The Iran-aligned group says the aim of the attacks is to support the Palestinians as Israel and Hamas wage war.
The rerouting adds cost and time to vessel journeys. Oil prices and war risk insurance premiums have spiked as a result.
What is the Suez Canal?
- The 192-kilometer (120-mile) Suez Canal is the quickest sea route between Asia and Europe.
- The canal is one of seven geographic choke points that are critically important to the world oil trade and are also susceptible to blockages or pirate attacks.
- About 9.2 million barrels per day of oil flowed through the canal in the first half of 2023, representing about 9% of global demand, the US Energy Information Administration said, quoting Vortexa data.
- Around 4% of global liquefied natural gas imports estimated at 391 million metric tons in 2023 so far passed through the canal, consultancy Energy Aspects said.
- Revenue from tolls paid by shipowners is an important source of income to the Egyptian economy, and hit a record $9.4 billion in the year to June 30.
- The canal can accommodate over 60% of the total world fleet of tankers when fully loaded, and over 90% of bulk carriers. It can also accommodate all container carriers, car carriers, and general cargo ships.
- A ship carrying Saudi crude from the Mideast Gulf can make it to Rotterdam, for example, in 6,436 nautical miles if it traverses the canal. Going around Africa increases the journey to 11,169 nautical miles, adding time and cost to a shipowner.
What’s the impact on canal navigation so far?
- On December 17, the Suez Canal Authority (SCA) said that since November 19, 55 ships have rerouted via the Cape of Good Hope, while 2,128 have passed through the canal in the same period.
- Two major freight firms including MSC, the world’s biggest container shipping line, said on December 16 they would avoid the Suez Canal as Houthi militants stepped up their assaults.

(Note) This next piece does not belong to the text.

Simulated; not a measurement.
{"formula": "BaHCl", "space_group": "P4/nmm", "property": "Bader charges", "method": {"name": "r²SCAN, with Bader's analysis of the density", "program": "our DFT code", "known_error": "In our tests on over 100 crystals, our DFT code's and VASP's mean charges of an element differed by 0.01 e in the median, and by about 0.3 e at most, in perchlorates, where our DFT code's match a calculation with all the electrons."}, "notes": ["A Bader charge is not an oxidation state: in a salt it's usually smaller, and in an alloy it also counts how the atoms share the space.", "Our own script averages the atoms' charges, and gives any maximum of the density on a bond between two like atoms of a non-metal or metalloid to those atoms.", "The remaining notes are on the crystal's structure and ground state.", "The gap in r²SCAN is typically 20 to 30% too narrow, by our tests."], "values": {"mean_charges_e": {"Ba": 1.53, "H": -0.7, "Cl": -0.83}, "mean_basin_volumes_Å3": {"Ba": 26.2, "H": 12.1, "Cl": 31.7}}, "structure": {"origin_choice": 2, "cell": {"a": 4.401, "c": 7.233}, "sites": [["Ba", "2c", 0.25, 0.25, 0.2075], ["H", "2a", 0.75, 0.25, 0], ["Cl", "2c", 0.25, 0.25, 0.654]], "relaxed_in": "r²SCAN", "starting_structure": "a measured one from the Crystallography Open Database"}, "ground_state": {"method": "r²SCAN", "program": "our DFT code", "energy_above_hull_meV_per_atom": 0, "magnetic_order": "none"}, "run_times": {"this_property": ["Our DFT code, r²SCAN single point with Bader charges (6 atoms, 294 k-points): 6 s on 4 vCPUs (AMD EPYC)."]}}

- SCA Chairman Osama Rabie said that on December 17, 77 ships passed through the canal, including some ships belonging to shipping lines that had announced temporary diversions. Those were vessels that were already in the Red Sea region before the announcements were made.
- On December 18, oil major BP also temporarily paused all transits through the Red Sea.
A brief history
- The first canal was dug under the reign of Senausret III, Pharaoh of Egypt (1887-1849 BCE), linking the Mediterranean and Red Seas via the river Nile and its branches.
- Connecting the Mediterranean Sea with the Gulf of Suez and the Red Sea, a new artificial waterway was planned by French engineer Ferdinand de Lesseps. It took 10 years to complete and opened in November 1869.
- The canal separates the African continent from Asia, and provides the shortest maritime route between Europe and the lands lying around the Indian and western Pacific oceans. It is one of the world’s most heavily used shipping lanes.
- Egypt nationalized the canal in 1956, prompting shareholders Britain and France, along with Israel, to invade. The “Suez Crisis” only ended after Egypt sank 40 ships in the canal and the United States, Soviet Union, and United Nations intervened, forcing Britain, France, and Israel to withdraw.
- In June 1967, Egypt and some other Arab states fought Israel in what became known as the Six-Day War, with Israeli troops advancing to the east bank of the Suez Canal before a ceasefire was agreed. The canal was very badly damaged in fighting and, with opposing forces encamped on either side, remained closed until after the 1973 Yom Kippur War.
- Egypt regained full control of the canal following the Yom Kippur War and it was reopened in June 1975.